To complicate things further, on the property immediately adjacent to our building, a large tree grows, whose branches reach out above the driveway below. Now, if you have a mental visual on this, you will appreciate my dilemma when one of Janice’s nice things fell from its clothesline perch and landed on a tree limb. Of course, Lord knows it’s the man’s responsibility to retrieve all sorts of fallen objects from the mid-air clothesline, including his wife’s underwear.

So, now our Greek neighbors are talking even more about the crazy old American guy who was recently seen climbing a rickety ladder, with a long broom in his trembling hands. As the ladder rocked back and forth on the sloping driveway below, while standing on its top step, like Karl Wallenda walking the tightrope over Niagra Falls, this senior citizen kept thrusting the long broom into the air. Many observers, unable to see the tiny article of lingerie in the limbs, must have thought that the American guy had finally gone “around the bend,” “over the cliff” or whatever phrase Greeks use to describe the radical precipitous onslaught of dementia or senility.
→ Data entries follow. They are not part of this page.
A fitted model's guesses for possibly hypothetical materials (not calculations).

[ML-DFT (r2SCAN)] TiBe₂Au₂ (C2/m): width of hyperbolic range = 0.000 eV
[ML-r2SCAN+U and HSE06] Sr₃Y₃SbSi₂O₁₄ (P321): largest shear d = 16.0 pC/N
[ML-DFT (r2SCAN)] Hg₃TiTe₆ (R3), T/K = 300: heat capacity weighted anharmonic linewidth percent of frequency = 7.19
[ML-r2SCAN + SOC] Cl₂Cd(CO₃)₂ (R-3m): conduction spin splitting coefficient α = 0.0000 eV Å
[ML-DFT (r2SCAN)] MnRh₄ (I4/m): lead of parallel spins over the best other order = -74 meV per magnetic atom
[ML-r2SCAN shifted to the HSE06 gap] MgCo(TeO₃)₂ (Pmm2): efficiency of an ideal solar cell 0.5 μm thick by direct absorption = 0.4 %
[ML-r2SCAN+rVV10 with HSE06 band edges] Ag₂O(100)/Sm₂O₂S(0001) heterointerface (remark: 4f levels left out): conduction offset (film less substrate) = -2.81 eV
[ML-r2SCAN+rVV10] divanadium pentoxide (P321): predicted band gap with spin-orbit coupling = 2.19 eV
[ML-DFT (r2SCAN)] Sc₈Co₂Al (C2/m): absorption of a small sphere in water (400 to 700 nm) = 15.7 μm²/μm³
[ML-DFT (r2SCAN)] Y₂Sc₄Si₆O₂₁ (P2₁/c): cohesive energy = 6.86 eV/atom
[ML-DFT (r2SCAN)] LiPO₃NH₃ (R3): vibrational free energy (600 K) = 106 meV/atom
[ML-r2SCAN and PBEsol+U] BaCa₂O₃ (Pm): size of hydrostatic d = 3.32 pC/N
[ML-DFT (r2SCAN)] V₃Cr₂Co (P-3m1): states at the Fermi level = 0.516 per eV per atom
[ML-r2SCAN+rVV10 shifted to the HSE06 gap] Mo₃Se₂S₄ (I4/mmm): refractive index at 589 nm = 4.41
[ML-hybrid DFT (HSE06)] C₁₆H₁₁Se₂OP (P-1): predicted least direct gap = 3.47 eV
[ML-r2SCAN + SOC] B₁₂H₁₈Cl₄Li₄Zn (P-1): valence spin splitting coefficient α = 0.0000 eV Å
[ML-DFT (r2SCAN)] LiMgMoF6 (C2/c): distance to the next valence band of its spin = 0.002 eV
[ML-DFT (r2SCAN)] LaNiBi (F-43m): largest longitudinal g = 24 mV m/N
[ML-DFT (r2SCAN)] RhInO₃ (R-3c), T/K = 300: lattice thermal conductivity (c) = 12.0 W/(m K)
[ML-DFT (r2SCAN)] HfPd₃Ag₂ (Cmmm): Debye temperature = 288 K
[ML-r2SCAN+rVV10] MgIn2SnAs4 (P3m1), (0001) surface: tensile surface stress averaged over directions = 0.28 N/m
[ML-r2SCAN+rVV10] calcium monoselenide (Fm-3m), T/K = 300: tunnelling percent of conductivity = 0.1
[ML-DFT (r2SCAN)] NaCu(SeO₄)₂ (P-1), T/K = 300: heat capacity weighted anharmonic linewidth percent of frequency = 4.74
[ML-r2SCAN+rVV10] K₅Sn₃As₃Xe (F-43m): distance to the next conduction band = 0.21 eV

After several tries, retrieving both the broom and my balance on every unsuccessful stab into the open air, my physical education teacher in the 7th grade (who gave me a C in “maintains balance at all times”) would have been proud. I didn’t fall off the ladder! More importantly, in “the fullness of time” I speared those pesky undies, dodged the now-falling broom handle and head and proudly watched as down they came! And great was the fall of it!

Now, I don’t know about you, but achieving even modest success in challenging physical feats is becoming a source of great pride for me, these days. Since I soon will celebrate having lived and remained mostly upright on this wobbling, spinning planet for “3 score and 10” years, I am usually privately proud when I don’t fall down or when I don’t spill soup on my shirt front. So the next time you see me, if I walk with a slightly exaggerated swagger, or if you hear me saying uncomplimentary things about my 7th grade PE teacher, you can just know that I have conquered the extreme challenges of lingerie in the limbs in Athens, Greece. Can I get an Amen?